PROBLEM: Check every line of the following material for the word "enthalpy", then say how many have it, with no other words.
(DATA LISTING)
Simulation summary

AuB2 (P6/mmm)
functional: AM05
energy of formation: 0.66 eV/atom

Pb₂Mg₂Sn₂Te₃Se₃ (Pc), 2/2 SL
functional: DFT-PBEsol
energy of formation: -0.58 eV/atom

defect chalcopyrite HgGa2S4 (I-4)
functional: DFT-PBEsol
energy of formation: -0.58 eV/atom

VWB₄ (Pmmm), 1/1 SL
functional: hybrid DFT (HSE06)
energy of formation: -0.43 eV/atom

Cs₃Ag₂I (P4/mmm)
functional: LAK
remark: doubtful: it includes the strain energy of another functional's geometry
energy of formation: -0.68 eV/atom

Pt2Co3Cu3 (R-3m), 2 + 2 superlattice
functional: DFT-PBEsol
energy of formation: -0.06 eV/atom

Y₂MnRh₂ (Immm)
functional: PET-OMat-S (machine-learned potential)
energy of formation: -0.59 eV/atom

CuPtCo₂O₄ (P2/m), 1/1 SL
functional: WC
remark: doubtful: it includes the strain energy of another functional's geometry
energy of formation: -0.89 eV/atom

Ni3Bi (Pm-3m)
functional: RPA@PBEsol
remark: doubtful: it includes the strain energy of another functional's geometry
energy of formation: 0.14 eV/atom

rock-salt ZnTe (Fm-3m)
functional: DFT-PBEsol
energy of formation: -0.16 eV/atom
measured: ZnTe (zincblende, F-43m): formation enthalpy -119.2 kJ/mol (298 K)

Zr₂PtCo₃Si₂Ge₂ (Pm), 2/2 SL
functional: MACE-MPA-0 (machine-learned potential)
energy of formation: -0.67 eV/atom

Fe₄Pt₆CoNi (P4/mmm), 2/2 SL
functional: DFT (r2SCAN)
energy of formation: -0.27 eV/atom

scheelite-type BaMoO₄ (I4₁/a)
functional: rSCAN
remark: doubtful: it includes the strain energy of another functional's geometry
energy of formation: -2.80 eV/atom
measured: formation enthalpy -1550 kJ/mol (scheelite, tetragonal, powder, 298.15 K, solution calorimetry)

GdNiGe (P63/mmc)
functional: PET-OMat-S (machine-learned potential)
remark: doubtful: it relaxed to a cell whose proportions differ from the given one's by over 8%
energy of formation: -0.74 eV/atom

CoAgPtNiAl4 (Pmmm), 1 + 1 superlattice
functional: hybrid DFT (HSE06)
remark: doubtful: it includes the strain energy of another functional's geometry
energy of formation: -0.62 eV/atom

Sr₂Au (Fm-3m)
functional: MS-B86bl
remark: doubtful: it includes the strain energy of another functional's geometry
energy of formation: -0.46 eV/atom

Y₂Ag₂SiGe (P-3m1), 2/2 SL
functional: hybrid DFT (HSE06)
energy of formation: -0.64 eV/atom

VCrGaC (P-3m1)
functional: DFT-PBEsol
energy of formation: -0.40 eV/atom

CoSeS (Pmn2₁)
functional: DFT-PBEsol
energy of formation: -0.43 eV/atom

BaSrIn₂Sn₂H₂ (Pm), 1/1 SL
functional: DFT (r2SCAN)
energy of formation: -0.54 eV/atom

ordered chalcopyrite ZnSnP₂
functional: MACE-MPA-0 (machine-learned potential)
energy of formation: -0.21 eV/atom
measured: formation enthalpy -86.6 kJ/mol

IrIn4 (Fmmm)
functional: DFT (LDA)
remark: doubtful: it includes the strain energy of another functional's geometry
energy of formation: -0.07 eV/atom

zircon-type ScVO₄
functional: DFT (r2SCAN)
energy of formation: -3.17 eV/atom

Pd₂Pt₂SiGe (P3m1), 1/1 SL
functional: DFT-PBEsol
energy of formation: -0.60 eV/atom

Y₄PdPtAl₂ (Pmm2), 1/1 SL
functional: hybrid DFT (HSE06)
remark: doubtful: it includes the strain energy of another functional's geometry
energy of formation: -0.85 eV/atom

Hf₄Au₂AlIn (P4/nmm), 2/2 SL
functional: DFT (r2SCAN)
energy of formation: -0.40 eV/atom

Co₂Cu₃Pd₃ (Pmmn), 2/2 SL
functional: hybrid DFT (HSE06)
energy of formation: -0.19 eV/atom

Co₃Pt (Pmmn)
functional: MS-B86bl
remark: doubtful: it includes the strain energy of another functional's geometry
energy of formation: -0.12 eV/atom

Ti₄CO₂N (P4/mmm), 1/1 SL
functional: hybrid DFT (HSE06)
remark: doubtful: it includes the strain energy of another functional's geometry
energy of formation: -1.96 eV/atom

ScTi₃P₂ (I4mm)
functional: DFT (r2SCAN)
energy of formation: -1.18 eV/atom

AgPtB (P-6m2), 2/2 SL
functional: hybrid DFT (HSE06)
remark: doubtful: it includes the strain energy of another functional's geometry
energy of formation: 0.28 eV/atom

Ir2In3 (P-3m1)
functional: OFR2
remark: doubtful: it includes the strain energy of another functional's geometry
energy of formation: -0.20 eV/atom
(End DATA LISTING)
SOLUTION TO THE EXERCISE: 3